Until recently, the fate of the euro appeared to hinge on whether Spain could avoid following Greece and Ireland into a bailout that would stretch Europe's rescue fund to the limits. “I have to admit that less than a year ago there were huge doubts. I felt it directly,” Zapatero said.
Critics said the soft-spoken premier, best known until then for legalising gay marriage and abortion, was in denial. He blamed the crisis on speculators bent on destroying the euro rather than addressing Spain's own structural problems.

But since May, his minority Socialist government has cut spending, imposed unpopular public sector pay cuts, reformed labour law, clinched union backing to raise the retirement age to 67, and forced savings banks to merge and raise new funds. HUGE LESSONS “I feel like I have been in battle since the last quarter of 2008,” he said in an hour-long session in his Moncloa office. “I have learned huge lessons because none of the classic manuals of the art of war are any use.” Pressure mounted on Spain after European partners and the International Monetary Fund rescued Greece from the brink of bankruptcy in May. A second wave of selling erupted when Ireland was forced to seek an international bailout in December.

Comparing his task to running a marathon, he said: “You think you are there and then, suddenly, Ireland happens.” Zapatero responded to the Irish collapse by accelerating reforms. He announced the sale of stakes in the state lottery and airport operator, and coaxed trade unions and employers into signing a landmark social pact on pension reform and employment incentives. “Spain's reform agenda is truly impressive in any international or historical context; something the market still doesn't seem to fully appreciate,” Goldman Sachs chief European economist Erik Nielsen wrote this week.

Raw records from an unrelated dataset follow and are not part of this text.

Relaxed structures: Ta3NbN4

The amount of Zr in Ta3NbN4 was varied, by putting it in place of one Ta atom (site 1 of 3) in cells of 32 and 16 atoms. In each cell the atoms and the lattice relaxed.

Ta3NbN4 (Pm), relaxed in r2SCAN (VASP):
{"group": "Pm", "cell": {"a": 5.619, "b": 3.207, "c": 5.728, "beta": 90.94}, "sites": [["N", "1a", 0.0998, 0, 0.3399], ["N", "1a", 0.5903, 0, 0.6582], ["N", "1b", 0.1589, 0.5, 0.7688], ["N", "1b", 0.6652, 0.5, 0.2371], ["Nb", "1a", 0.9488, 0, 0.6781], ["Ta", "1a", 0.4565, 0, 0.318], ["Ta", "1b", 0.0223, 0.5, 0.1097], ["Ta", "1b", 0.5182, 0.5, 0.8903]]}

Zr substituting for Ta (site 1 of 3) in Ta3NbN4 (Pm), 8.33% Zr, relaxed in PBE (VASP):
32
Lattice="-5.624 0 5.7215 5.6871 0 5.7809 5.6555 6.4769 0.0297" pbc="T T T"
N 0.887 1.619 1.341
Nb 5.384 6.464 1.886
N 3.357 3.231 1.991
N 6.213 3.232 3.833
N 0.629 3.321 3.77
N 6.284 6.394 3.8
Ta 2.637 3.252 3.942
Ta 2.585 6.471 3.933
Ta 8.293 6.464 3.971
N -1.961 1.619 4.363
N 3.773 1.619 4.429
N 3.785 4.872 4.416
Zr 0.115 1.619 5.039
Ta 5.803 1.619 5.148
Ta 5.822 4.833 5.133
Ta 0.166 4.882 5.103
Ta -2.731 1.619 6.399
Ta 2.982 1.619 6.439
Ta 8.636 4.844 6.446
Ta 2.981 4.872 6.417
N 0.947 1.619 7.115
N 0.937 4.844 7.068
N 6.593 4.871 7.098
Nb -0.233 0.016 7.605
Nb -0.233 3.222 7.605
Nb 5.415 3.251 7.637
N -2.267 0.008 7.713
N 3.387 3.249 7.732
N 9.042 6.467 7.762
N 0.589 0.006 9.554
Ta 2.616 3.244 9.684
N 3.817 4.844 10.167

Zr substituting for Ta (site 1 of 3) in Ta3NbN4 (Pm), 16.7% Zr, relaxed in PBE (VASP):
16
Lattice="0 -6.5082 0 5.6726 -3.2541 0.0208 0.0225 3.2541 5.7654" pbc="T T T"
Ta 2.901 -4.881 0.696
Ta 2.977 -1.627 0.674
N 0.882 -4.881 1.327
N 0.919 -1.627 1.347
Nb 5.408 -6.486 1.884
Nb 5.408 -3.276 1.884
N 3.37 -6.51 1.991
N 3.37 -3.252 1.991
N 0.606 -3.195 3.783
N 0.606 -0.059 3.783
Ta 2.62 -3.257 3.949
Ta 2.62 0.003 3.949
N 3.779 -4.881 4.414
N 3.704 -1.627 4.426
Ta 0.154 -1.627 5.111
Zr 0.111 1.627 5.059

Zr substituting for Ta (site 1 of 3) in Ta3NbN4 (Pm), 16.7% Zr, relaxed in r2SCAN (VASP):
16
Lattice="0 -6.4968 0 5.6422 -3.2484 0.0256 0.0273 3.2484 5.7509" pbc="T T T"
Ta 2.887 -4.873 0.684
Ta 2.962 -1.624 0.662
N 0.879 -4.873 1.339
N 0.914 -1.624 1.359
Nb 5.376 -6.474 1.88
Nb 5.376 -3.271 1.88
N 3.346 -6.498 1.983
N 3.346 -3.248 1.983
N 0.608 -3.188 3.783
N 0.608 -0.061 3.783
Ta 2.612 -3.25 3.948
Ta 2.612 0.002 3.948
N 3.768 -4.873 4.387
N 3.692 -1.624 4.394
Ta 0.159 -1.624 5.111
Zr 0.118 1.624 5.059

Relaxed structures: BaMoO3

In BaMoO3, every Mo atom was replaced by Zr, Ta or Ir. Each began in the structure of BaMoO3, and the atoms and the lattice relaxed within its symmetry.

BaIrO3 (Pm-3m), unstable to distortion according to a learned potential, relaxed in PBE (VASP):
{"group": "Pm-3m", "cell": {"a": 4.081}, "sites": [["Ba", "1b", 0.5, 0.5, 0.5], ["Ir", "1a", 0, 0, 0], ["O", "3d", 0, 0, 0.5]]}

BaZrO3 (Pm-3m), held on the lattice of BaMoO3, relaxed in PBE (VASP):
{"group": "Pm-3m", "cell": {"a": 4.073}, "sites": [["Ba", "1b", 0.5, 0.5, 0.5], ["O", "3d", 0, 0, 0.5], ["Zr", "1a", 0, 0, 0]]}
Relaxed structures from a DFT study of the aqueous cleavage of the Si-O bond of Si(CH(CH3)2)(OH)2-OSiH3 (a cluster model of a low-k film or a silane's monolayer) by HF2⁻; 3 further explicit waters

They can include metastable forms and fragments. Learned potentials proposed many of the starting structures.

The reactants' complex (3 C, 2 F, 19 H, 6 O and 2 Si atoms, charge -1, singlet), relaxed in B3LYP-D4 in a continuum of water:
32
pbc="F F F"
C 1.934 -0.872 2.762
C 1.716 0.362 1.868
C 1.282 1.588 2.692
Si 0.544 0.011 0.465
O -0.912 -0.417 1.079
O 0.395 1.284 -0.574
O 1.17 -1.188 -0.466
Si 0.976 -2.629 -1.223
F -1.273 3.174 -0.028
F -3.376 2.394 -0.473
O 0.09 0.641 -3.214
O -2.138 -0.931 -3.042
O -3.04 -0.292 -0.515
H 1.002 -1.16 3.277
H 2.688 -0.664 3.54
H 2.28 -1.744 2.185
H 2.679 0.603 1.378
H 0.318 1.408 3.197
H 2.025 1.817 3.475
H 1.168 2.488 2.067
H -1.715 -0.399 0.481
H -0.225 2.032 -0.341
H 1.894 -3.625 -0.619
H 1.303 -2.474 -2.66
H -0.422 -3.106 -1.087
H -3.222 0.674 -0.546
H 0.887 0.162 -3.485
H 0.249 0.892 -2.271
H -1.296 -0.418 -3.143
H -1.878 -1.863 -3.095
H -2.365 2.782 -0.256
H -2.739 -0.53 -1.426

The products' complex (3 C, 2 F, 19 H, 6 O and 2 Si atoms, charge -1, singlet), relaxed in B3LYP-D4 in a continuum of water:
32
pbc="F F F"
C -0.819 2.47 -1.881
C -1.339 1.144 -1.296
C -2.758 0.819 -1.795
Si -1.223 1.102 0.557
O 0.324 1.362 1.013
O -1.857 -0.225 1.264
O -0.346 -2.383 0.858
Si -0.001 -2.926 -0.664
F -2.138 2.306 1.159
F 1.5 -2.093 2.488
O 1.158 0.329 3.274
O 2.42 0.663 -0.651
O 3.375 -1.664 0.634
H 0.214 2.686 -1.565
H -1.451 3.319 -1.57
H -0.832 2.436 -2.984
H -0.663 0.335 -1.634
H -2.784 0.796 -2.897
H -3.484 1.58 -1.464
H -3.108 -0.16 -1.43
H 0.646 1.014 1.904
H -1.351 -1.073 1.142
H -1.296 -3.233 -1.316
H 0.71 -1.899 -1.466
H 0.837 -4.151 -0.61
H 0.418 -2.28 1.537
H 2.017 0.679 3.553
H 1.327 -0.625 3.011
H 3.062 1.387 -0.617
H 1.674 0.962 -0.081
H 3.058 -0.852 0.182
H 2.709 -1.828 1.344

An intermediate (3 C, 2 F, 19 H, 6 O and 2 Si atoms, charge -1, singlet), relaxed in B3LYP-D4 in a continuum of water:
32
pbc="F F F"
C 3.072 1.081 0.364
C 2.316 0.048 -0.492
C 2.505 0.34 -1.987
Si 0.514 -0.079 0.078
O -0.477 -1.33 -0.523
O -0.044 0.877 1.372
O -0.183 1.06 -1.025
Si -0.989 1.126 -2.427
F 1.039 -1.286 1.377
F -3.232 -2.405 2.099
O -0.645 -2.426 3.182
O -3.076 -0.964 0.202
O -2.68 1.506 1.217
H 2.652 2.093 0.231
H 3.027 0.844 1.439
H 4.138 1.131 0.078
H 2.763 -0.94 -0.29
H 1.967 -0.381 -2.623
H 2.146 1.348 -2.252
H 3.573 0.291 -2.262
H -0.293 -2.184 -0.103
H 0.167 0.497 2.237
H -0.619 0.034 -3.368
H -0.694 2.42 -3.099
H -2.463 1.055 -2.222
H -1.699 1.372 1.278
H -1.538 -2.413 2.787
H -0.06 -2.015 2.509
H -3.049 -0.028 0.544
H -2.162 -1.115 -0.155
H -3.178 -1.77 1.266
H -2.799 2.216 0.569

Zapatero is now working to make collective bargaining rules more flexible by mid-March, organising negotiations by company rather than sector and linking pay to productivity, not just inflation.

His approval rating has sunk and his party trails the conservative opposition Popular Party by more than 10 points in opinion polls, prompting some analysts to say he is on a suicide mission that will end in certain defeat in 2012.

But Zapatero said any prime minister would have done the same to save his country. The 50-year-old lawyer, in office since 2004, declined to say whether he would seek a third term next year or step aside for a more popular Socialist candidate.

The prime minister said Madrid was willing to give binding legal force to long-term deficit reduction policies but Spain's rigid constitution made it impractical to pass a German-style “debt brake” amendment as Merkel has sought.

He said he would take further steps to ensure that Spain's autonomous regions stuck to their spending limits. “We are part of the culture of maximum budget stability. The two big political parties have a consensus on that,” he said, endorsing Franco-German “competitiveness pact” proposals for greater economic policy coordination in the euro zone.

Spain will have achieved its goal of cutting the deficit to 9.3 percent of gross domestic product in 2010 when final figures are published in the next two weeks, Zapatero said, and it would meet its commitment to slash it to 6 percent this year. “We do not expect tensions on Spanish debt. We must reduce the spread over German bonds to improve our financing costs, but the reforms of the financial system and the savings banks will contribute to reducing our risk premium,” he said.

Spain's cost of borrowing soared in November and December in the run-up to the Irish rescue.
Madrid had to pay 3 percentage points more on bonds than Germany, but that has fallen to 2 percentage points, still far above the 0.7 percentage point spread before the crisis began.

Asked if he thought Merkel's domestic problems would make it harder for her to agree to a stronger euro zone safety net next month, he said: “Naturally the chancellor has domestic problems -- we all do -- but when it comes to the decisive moment, she always puts her responsibilty to Europe first”.